South Africa is home to Africa’s largest drive for solar and renewable energy, allowing rural churches — which were forgotten in electrification of the last two decades — to finally light up on the cheap.
“It’s the first time to switch on electricity at my church in 20 years,” said Pastor Tom Boilo of the Nazarene Baptist Church in Cata, a rural village in the Eastern Cape, South Africa’s poorest province.
Because of a century of apartheid colonialism, millions of Black South Africans lived in rural districts that were disconnected from the coal-power electricity grid, piped water, functional schools and paved roads, explained Pastor Ronald Waza of the Zion Christian Church. According to the Social Sciences Research Network, only 20% of Black South Africans had access to electricity before 1994, despite making up the majority of the population.
Only 20% of Black South Africans had access to electricity before 1994.
“This was a deliberate design of the colonial government, to drive rural Black South Africans from electricity as much as possible,” Pastor Waza said.
After the end of apartheid colonialism in South Africa in 1994, when Nelson Mandela became the first Black president, a massive electrification program got under way, connecting millions of Black households on coal-fired electricity. More than 7.4 million households were connected to the grid between 1994 and 2018, according to the Energy Ministry.
Yet an anomaly remained. While cities were largely electrified, a significant number of rural districts remained in the dark — along with their churches.
“It was too expensive to construct electricity grids for 1000 km to connect just 30 rural churches, we were told,” explained Pastor Boilo.
“We were told endless excuses until the last five years when rolling daily electricity blackouts became a feature of citizens’ life in South Africa. We knew if there is no reliable electricity in city homes, churches in rural districts are now totally forgotten. We had to take matters in our own hands.”
A chance for rural churches to be connected to electricity came because of the global drive to decarbonize electricity. In the last five years, there has been a drive to switch South Africa to renewable energy because, according to climate researcher Tapuwa Nhachi, South Africa is a heavy coal miner and exporter, and its coal power stations are the world’s 12th largest emitter of greenhouse gases. In addition, the U.S. and EU have promised billions of dollars in favorable aid to persuade South Africa to decommission her coal power stations.
As a result, a green transition reluctantly got under way in South Africa. The renewable energy drive that’s now gripping South Africa is causing companies and households to build their own private solar plants mounted on roofs and in fields and move away from the state’s coal-powered electricity. A massive 6,326 megawatts of solar energy already has been installed across South Africa. Coupled with a flood of cheap solar inverters, panels and PV battery imports from China, numerous rural churches are now getting switched on to electricity.
“We are the churches forgotten by coal-fired electricity of the last 100 years but now light up thanks to cheap solar gear from China.”

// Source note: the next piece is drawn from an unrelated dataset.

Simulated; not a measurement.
{"formula": "SrPbIn2I6", "space_group": "R3", "property": "orbital make-up of the electronic states", "method": {"name": "r²SCAN+rVV10, with Löwdin's projections of the states", "program": "our DFT code", "known_error": "In our tests on 61 crystals, our DFT code and VASP agreed within 0.05 eV on a centre and 1 point on a share nine times in ten, but another choice of orbitals often changes a share by 10 to 60% of itself, and typically moves a centre by 0.1 eV, or by 0.3 for an early metal's d and 0.7 for a metal's p."}, "notes": ["Our DFT code projects the states on free atoms' orbitals, made orthogonal by Löwdin's method, and our own script averages over energy, so counts and shares are approximate.", "A shell's centre is the mean energy of the middle 80% of its filled states, over all its element's atoms, and its marks are the means around their 10% and 90% points. Its count includes its share of the bonds, so a formally empty shell has one too.", "Energies are from the valence-band top, and states are counted down to −17 eV. A shell may have gaps between its marks, so its centre is a mean and needn't be a level. Weight in a distant band can pull a mark far out, and the centre too.", "The shares of the highest filled and the lowest empty state are means over any states that are degenerate with them. Those within 0.3 eV can differ, since a flatter band nearby can outweigh that state.", "The rest of the states lies in shells that aren't named, such as most elements' outer s, or in no orbital, as between the atoms. Most metals' empty p shells aren't projected on, so their neighbours' counts and shares take in part of that weight.", "The empty d shell of Sr is projected on for the shares, and not for the counts.", "The d shell of Sr is wide enough to take in part of the neighbours' states, so its weight in the filled states can be too high.", "These states are calculated without spin–orbit coupling, which would split I 5p, In 5p and Pb 6p.", "The remaining notes are on the crystal's structure and ground state.", "Without spin–orbit coupling, the gap in r²SCAN+rVV10 of a halide of Tl or Pb is typically about 10% too narrow.", "With spin–orbit coupling a gap in r²SCAN+rVV10 is usually too narrow, so it needn't be nearer the real one than the gap without."], "values": {"filled_shells": {"Pb 6s": {"electrons_per_atom": 2.0, "centre_eV": -7.53, "lower_mark_eV": -9.2, "upper_mark_eV": -2.1}, "Pb 6p": {"electrons_per_atom": 1.5, "centre_eV": null, "lower_mark_eV": null, "upper_mark_eV": -2.3}, "In 5s": {"electrons_per_atom": 2.0, "centre_eV": -2.68, "lower_mark_eV": -4.4, "upper_mark_eV": -0.3}, "In 5p": {"electrons_per_atom": 1.0, "centre_eV": null, "lower_mark_eV": null, "upper_mark_eV": -1.6}, "I 5p": {"electrons_per_atom": 5.4, "centre_eV": -2.04, "lower_mark_eV": -3.4, "upper_mark_eV": -1.0}}, "shares_within_0.3_eV_of_the_valence_band_top_percent": {"I 5p": 53, "In 5s": 40, "Sr 4d": 2, "In 5p": 2, "Pb 6p": 1, "the rest": 2}, "shares_within_0.3_eV_of_the_conduction_band_bottom_percent": {"Pb 6p": 48, "In 5p": 21, "I 5p": 10, "Sr 4d": 7, "the rest": 14}, "shares_of_the_highest_filled_state_percent": {"I 5p": 50, "In 5s": 41, "In 5p": 4, "Sr 4d": 2, "Pb 6p": 2, "the rest": 2}, "shares_of_the_lowest_empty_state_percent": {"Pb 6p": 47, "In 5p": 29, "I 5p": 7, "In 5s": 1, "the rest": 16}}, "structure": {"cell": {"a": 8.556, "c": 21.548}, "sites": [["Sr", "3a", 0, 0, 0], ["Pb", "3a", 0, 0, 0.4988], ["In", "3a", 0, 0, 0.2959], ["In", "3a", 0, 0, 0.7965], ["I", "9b", 0.053, 0.349, 0.5721], ["I", "9b", 0.0554, 0.6992, 0.0719]], "relaxed_in": "r²SCAN+rVV10", "starting_structure": "a calculated one from the Alexandria database"}, "ground_state": {"method": "r²SCAN+rVV10", "program": "our DFT code", "energy_above_hull_meV_per_atom": 68, "magnetic_order": "none"}, "notes_on_the_results": {"notes": ["Part of Pb 6p lies far down, among the s bands, which pull its lower mark down to −12.1 eV, and can pull its centre too, which comes out at −3.97 eV, so neither is given as a value.", "Part of In 5p lies far down, among the s bands, which pull its lower mark down to −12.3 eV, and can pull its centre too, which comes out at −3.60 eV, so neither is given as a value."]}, "run_times": {"this_property": ["Our DFT code, r²SCAN+rVV10 single point with density of states, 2 runs (10 atoms, 4×4×4 k-mesh, 8×8×8 k-mesh for the density of states): 62 s to 3.8 min each on 16 vCPUs (Intel Xeon).", "Of these, the runs added for the analysis of the shells (methods run: r²SCAN+rVV10) used 61 vCPU-minutes.", "Of these, the runs added for the analysis of the band edges (methods run: r²SCAN+rVV10) used 17 vCPU-minutes.", "A calculation may also rest on runs that weren't added for it."]}}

“We are the churches forgotten by coal-fired electricity of the last 100 years but now light up thanks to cheap solar gear from China,” said Derek Shashi, a retired Presbyterian cleric in Shongweni in rural east South Africa. “It’s easy. Our church members and a few well-wishers come together to install solar gadgetry — and the equipment is cheap — and the tariffs are cheap unlike hydroelectricity.”
China’s solar exporters are the biggest winners when it comes to solar gear being exported to various southern Africa countries due to price and ease of installation. The avalanche of Chinese-made solar power gear in South Africa is of particular help to the rural churches.
Solar power offers rural churches multiple benefits for themselves and their communities, ranging from reduced night burglaries and the ability to attract more rural worshippers who take advantage of solar energy power points at church premises to recharge their gadgets.
“It’s a revolution,” said Sakile Xoma, a deacon at the Apostolic Faith Mission in Cata, Eastern Cape province. “Local mothers can now connect their rechargeable bottles to power points and heat milk for babies or purify drinking water. The joy is uncontainable.”
Beneath the joy of solar power, there is worry about the waste to come. Technician Brian Lazi worries that unrecycled solar batteries, panels and inverters could clog rural water streams or fields.
“Yes there is a flood of cheap solar gear being mounted on top of roofs of rural churches, but the obsolete solar panels are ending up in landfills and that’s bad,” Lazi said.